Seeing TV news increases stress levels, causes nightmares and makes kids more anxious. You might still choose to watch the news but that doesn’t make it appropriate for children. Even when you watch it with them, kids under the age of 10 are not ready to see in colour all the terrible things that happen in the world. Reading the newspaper together is fine because it isn’t as visceral and you can help with the interpretation, unlike the unmediated sensationalism of the news. Even children who are in late-primary and early high school need your help to be savvy media interpreters.
What about just playing games? Games are designed to be addictive. They stress the brain and change the way it develops. Research shows that many children cannot handle iPad usage without meltdowns, difficulty transitioning and the need for constant stimulation.
9. Keep phones from becoming yet another stress
Of course, now our children consume smaller screens all day long. Most adults admit that being at the mercy of the incoming texts on their phone increases their stress level. If your child has his or her own phone, be sure that it gets parked in the charging station at the front door for most of the time that your child is home, including during meals and homework time and after dinner. Kids need explicit direction that phones are a convenience for them and that texts and calls don’t have to be answered immediately.
10. Protect sleep
Many children are chronically sleep-deprived, which reduces their ability to cope with the normal stresses of life. If you have to wake your child in the morning, they are not getting enough sleep. Start moving bedtime back by 15 minutes every night until you find the sweet spot where your child wakes up on their own, refreshed and cheerful.
11. Check your own attitude
If you’re running around stressed out all the time, bemoaning how busy you are, what are you modelling for your child? That they’re not good enough unless they’re over-extended? Stress is not inevitable – it’s a choice. Notice also what you’re modelling and discussing with your child about values, choices and the meaning of life.

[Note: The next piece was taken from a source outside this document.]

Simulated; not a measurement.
{"formula": "VRh8Pt2", "space_group": "P-1", "property": "electric field gradients and quadrupole couplings", "method": {"name": "r²SCAN", "program": "our DFT code", "known_error": "In our tests on 74 crystals, 83 quadrupole couplings of various elements lay typically 10% from the measured ones, and within 25% four times in five, though small ones can be far off."}, "notes": ["The gradients are for atoms at rest. Vzz is the tensor's principal value of largest size. A coupling is the size of eQVzz/h, for the isotope's tabulated quadrupole moment Q (Stone, IAEA, INDC(NDS)-0833, 2021). A site's number counts its element's sites in the structure's order. The gradients are calculated with harder PAW data than usual, which can change the gradients at elements other than Pt by about a tenth.", "Spin–orbit coupling is left out, which can move the gradients at and beside Pt. In our tests it moved some heavy elements' by next to nothing, and Bi's in Bi₂Se₃ by over half.", "The gradient at Pt is what is left of large parts that cancel. In our repeats of gradients over 0.3 × 10²¹ V/m² that passed our other checks, our DFT code's and VASP's sizes differed by over a quarter at 3 of 36 sites of Pd and 12 of 55 of Pt."], "caution": "Some of these results are doubtful; see the notes after them.", "values": {"sites": {"V": {"Vzz_1e21_V_per_m2": -0.41, "asymmetry": 0.66, "isotope": "51V", "quadrupole_coupling_size_MHz": 0.522, "highest_NQR_line_MHz": 0.107}, "Rh1": {"Vzz_1e21_V_per_m2": 1.42, "asymmetry": 0.74}, "Rh2": {"Vzz_1e21_V_per_m2": 1.39, "asymmetry": 0.67}, "Rh3": {"Vzz_1e21_V_per_m2": 0.72, "asymmetry": 0.55}, "Rh4": {"Vzz_1e21_V_per_m2": 0.94, "asymmetry": 0.61}}}, "structure": {"cell": {"a": 4.674, "b": 4.675, "c": 7.144, "alpha": 96.23, "beta": 90.05, "gamma": 99.5}, "sites": [["V", "1a", 0, 0, 0], ["Rh", "2i", 0.0903, 0.5461, 0.1795], ["Rh", "2i", 0.182, 0.0919, 0.3604], ["Rh", "2i", 0.2701, 0.6332, 0.547], ["Rh", "2i", 0.4537, 0.7296, 0.9111], ["Pt", "2i", 0.3584, 0.1794, 0.7331]], "relaxed_in": "r²SCAN", "starting_structure": "a calculated one from the Alexandria database"}, "ground_state": {"method": "r²SCAN", "program": "our DFT code", "energy_above_hull_meV_per_atom": 45, "magnetic_order": "none"}, "notes_on_the_results": {"notes": ["By Löwdin's projections, Pt's d orbitals hold 8.83 electrons, and dxy + dx²−y² − (dxz + dyz)/2 − dz² is −0.01, with z along the axis of Vzz. These counts move charge from anions to cations, so they compare only between sites with like neighbours, and to about 0.03 electron. A positive imbalance makes Vzz more positive, but uneven p orbitals, which aren't counted, often outweigh it.", "At V, Rh1, Rh2, Rh3 and Rh4, a coarser mesh of k-points may change the gradient by up to a quarter, or by 0.04 × 10²¹ V/m² where it is small."]}, "run_times": {"this_property": ["Our DFT code, r²SCAN single point with electric field gradients, 2 runs (11 atoms, 800 eV cutoff): 94 s (560 k-points) and 2.0 min (1,320 k-points) on 16 vCPUs (AMD EPYC).", "Our DFT code, r²SCAN single point (11 atoms, 560 k-points): 25 s on 16 vCPUs (AMD EPYC).", "Together these used 64 vCPU-minutes."]}}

Is life about working more to buy more things? Competing to be the best? Does your child feel like they have to achieve to be worthy of your love or are they more than enough, exactly as they are?
Finally, notice that your stress has a huge impact on your child. When you get huffy, your child gets stressed. All of us will lose it if we get pushed to the edge. Our responsibility as grown-ups is to stay away from the edge.
12. Stay connected
Most of us take for granted that kids would rather be with other kids. But when children are asked, they invariably say they wish their parents wanted to spend more time with them. Think of this as an insurance policy for your child. Your very presence helps them feel secure and melts away the stress. In fact, the most important factor in protecting your child from stress may be the delight you take in them, and the closeness of your connection. If you’re too stressed to feel that delight, why not give yourself whatever support you need, to rediscover it?